Configuring the index is not mandatory, but it is recommended as it greatly improves performance of full-text search queries.

Full-text search operations are language specific, using American English (en-US) by default. You can customize the language for individual properties as part of EnableFullTextSearch call:

protected override void OnModelCreating(ModelBuilder modelBuilder)
{
    modelBuilder.Entity<Blog>(b =>
    {
        b.Property(x => x.Contents).EnableFullTextSearch();
        b.HasIndex(x => x.Contents).IsFullTextIndex();
        b.Property(x => x.ContentsGerman).EnableFullTextSearch("de-DE");
        b.HasIndex(x => x.ContentsGerman).IsFullTextIndex();
    });
}

You can also set a default language for the container - unless overridden in the EnableFullTextSearch method, all full-text properties inside the container will use that language.

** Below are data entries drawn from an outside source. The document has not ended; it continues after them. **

Simulation summary

[HISS] Zr2TiN (space group Immm), neutral interstitial C atom, simulation box of 36 atoms: density of states N(E) averaged over approximately EF ± 0.4 eV = 0.371 states/eV per atom
[HISS] SnSi6CGe6 (space group P1), neutral Ge vacancy defect (site 2 of 6), simulation box of 28 atoms: density of states N(E) averaged over approximately EF ± 0.4 eV = 0.097 states/eV per atom
[GGA-PBEsol] La3Pd3Ag3Al5Ga (space group Cm), close pair: density of states N(E) averaged over approximately EF ± 0.4 eV = 0.662 states/eV per atom, defect–defect interaction energy (negative if attractive) = 0.009 eV
[r2SCAN+rVV10] Ag2Cu3NiSn2 (space group Pmm2), neutral Ni-on-Ag antisite, simulation box of 32 atoms: density of states N(E) averaged over approximately EF ± 0.4 eV = 0.372 states/eV per atom
[HSE03] RuZnSn4 (space group I4/mcm), neutral Zn-on-Sn antisite, simulation box of 24 atoms (remark: doubtful): density of states N(E) averaged over approximately EF ± 0.4 eV = 0.189 states/eV per atom
[r²SCAN] TiNbCo8Al2 (space group P3m1), neutral Ti-on-Al antisite (next to 3 Al, 12 Co and 1 Ti), 36-atom cell (remark: doubtful): density of states N(E) averaged over approximately EF ± 0.4 eV = 1.035 states/eV per atom, degree of spin polarisation around EF = -37.89 %, cell spin magnetic moment = 31.03 μB, maximum site-projected spin moment = 1.835 μB
[GGA-PBEsol] Mg2Hf2Ti (space group I4/mmm): density of states N(E) averaged over approximately EF ± 0.4 eV = 0.747 states/eV per atom
[HSE] TaNbCo (space group Fmmm): density of states N(E) averaged over approximately EF ± 0.4 eV = 0.597 states/eV per atom
[GGA-PBEsol] Nb3MoRu2 (space group P4/mmm): density of states N(E) averaged over approximately EF ± 0.4 eV = 0.854 states/eV per atom
[r2SCAN+rVV10] Y6CoCu5 (space group C2/m), Au substitutional on Cu (site 2 of 3), site fraction 1/10: density of states N(E) averaged over approximately EF ± 0.4 eV = 0.652 states/eV per atom
[r2SCAN+SOC] Ba2MgAu4Ge3 (space group C222), In substitutional on Ge (5-fold site), site fraction 1/9: density of states N(E) averaged over approximately EF ± 0.4 eV = 0.422 states/eV per atom
[GGA-PBEsol] Ta4Nb3V (space group P4/mmm), Pb substituting for Nb (14-fold site), 1 in 12: density of states N(E) averaged over approximately EF ± 0.4 eV = 1.229 states/eV per atom
[vdW-DF-cx] PtPdTe3S, Au substitutional on Pt in a sheet, site fraction 1/4: density of states N(E) averaged over approximately EF ± 0.4 eV = 0.477 states/eV per atom
[LDA] Y4Bi3PS4 (space group I-42m) (remark: doubtful): density of states N(E) averaged over approximately EF ± 0.4 eV = 0.102 states/eV per atom
[HSE12] Ta3Mo2 (space group I4/mmm): density of states N(E) averaged over approximately EF ± 0.4 eV = 0.697 states/eV per atom
[r²SCAN] CeC3O6H3 (space group R3m), neutral interstitial Li atom, simulation box of 26 atoms: density of states N(E) averaged over approximately EF ± 0.4 eV = 0.224 states/eV per atom, degree of spin polarisation around EF = 85.95 %, cell spin magnetic moment = 3 μB, maximum site-projected spin moment = 1.092 μB
[HLE17] HfGa2-type TiAl2: density of states N(E) averaged over approximately EF ± 0.4 eV = 0.485 states/eV per atom
[N12] Ti4TaAl2C3 (space group R3m): density of states N(E) averaged over approximately EF ± 0.4 eV = 0.366 states/eV per atom
[HSE] Ru2PtGa3 (space group P4/mmm), neutral Pt vacancy, 24-atom cell: density of states N(E) averaged over approximately EF ± 0.4 eV = 0.268 states/eV per atom
[LDA] NiCo2Se4 (space group I41/amd), Sb substitutional on Se, site fraction 1/16: density of states N(E) averaged over approximately EF ± 0.4 eV = 0.619 states/eV per atom
[HSE] Hf2Zr5NbN8 (space group P2/m): density of states N(E) averaged over approximately EF ± 0.4 eV = 0.268 states/eV per atom
[r²SCAN] A15 Nb3Ir, Lu substitutional on Ir, 6.25% Lu doping: density of states N(E) averaged over approximately EF ± 0.4 eV = 0.682 states/eV per atom
[HSE] RuPt (space group P4/nmm), neutral Ru vacancy defect, simulation box of 36 atoms: density of states N(E) averaged over approximately EF ± 0.4 eV = 0.740 states/eV per atom
[r2SCAN+D4] Sr3Zn3Al (space group P-1), neutral Zn vacancy defect (next to 2 Zn), simulation box of 28 atoms: density of states N(E) averaged over approximately EF ± 0.4 eV = 0.661 states/eV per atom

protected override void OnModelCreating(ModelBuilder modelBuilder)
{
    modelBuilder.Entity<Blog>(b =>
    {
        b.HasDefaultFullTextLanguage("de-DE");
        b.Property(x => x.ContentsEnglish).EnableFullTextSearch("en-US");
        b.HasIndex(x => x.ContentsEnglish).IsFullTextIndex();
        b.Property(x => x.ContentsGerman).EnableFullTextSearch();
        b.HasIndex(x => x.ContentsGerman).IsFullTextIndex();
        b.Property(x => x.TagsGerman).EnableFullTextSearch();
        b.HasIndex(x => x.TagsGerman).IsFullTextIndex();
    });
}

Querying

As part of the full-text search feature, Azure Cosmos DB introduced several built-in functions which allow for efficient querying of content inside the full-text search enabled properties. These functions are: FullTextContains, FullTextContainsAll, FullTextContainsAny, which look for specific keyword or keywords and FullTextScore, which returns BM25 score based on provided keywords.

Note

FullTextScore can only be used inside OrderBy to rank the documents based on the score.

EF Core exposes these functions as part of EF.Functions so they can be used in queries:

var cosmosBlogs = await context.Blogs.Where(x => EF.Functions.FullTextContainsAll(x.Contents, "database", "cosmos")).ToListAsync();

var keywords = new string[] { "AI", "agent", "breakthrough" };
var mostInteresting = await context.Blogs.OrderBy(x => EF.Functions.FullTextScore(x.Contents, keywords)).Take(5).ToListAsync();

Full-text search can be used with vector search in the same query; this is sometimes known as "hybrid search", and involves combining the scoring results from multiple searches via the RRF (Reciprocal Rank Fusion) function. Once you have your vector and full-text search configuration properly set up, you can perform hybrid search as follows:

float[] myVector = /* generate vector data from text, image, etc. */
var hybrid = await context.Blogs
    .OrderBy(x => EF.Functions.Rrf(
        EF.Functions.FullTextScore(x.Contents, "database"), 
        EF.Functions.VectorDistance(x.Vector, myVector)))
    .Take(10)
    .ToListAsync();

The RRF function also allows assigning different weights to each search function, allowing e.g. the vector search to have great weight in the overall results:

float[] myVector = /* generate vector data from text, image, etc. */
var hybrid = await context.Blogs
    .OrderBy(x => EF.Functions.Rrf(
        new[]
        {
            EF.Functions.FullTextScore(x.Contents, "database"), 
            EF.Functions.VectorDistance(x.Vector, myVector)
        },
        weights: new[] { 1, 2 }))
    .Take(10)
    .ToListAsync();

Tip

You can combine more than two scoring functions inside Rrf call, as well as using only FullTextScore, or only VectorDistance invocations.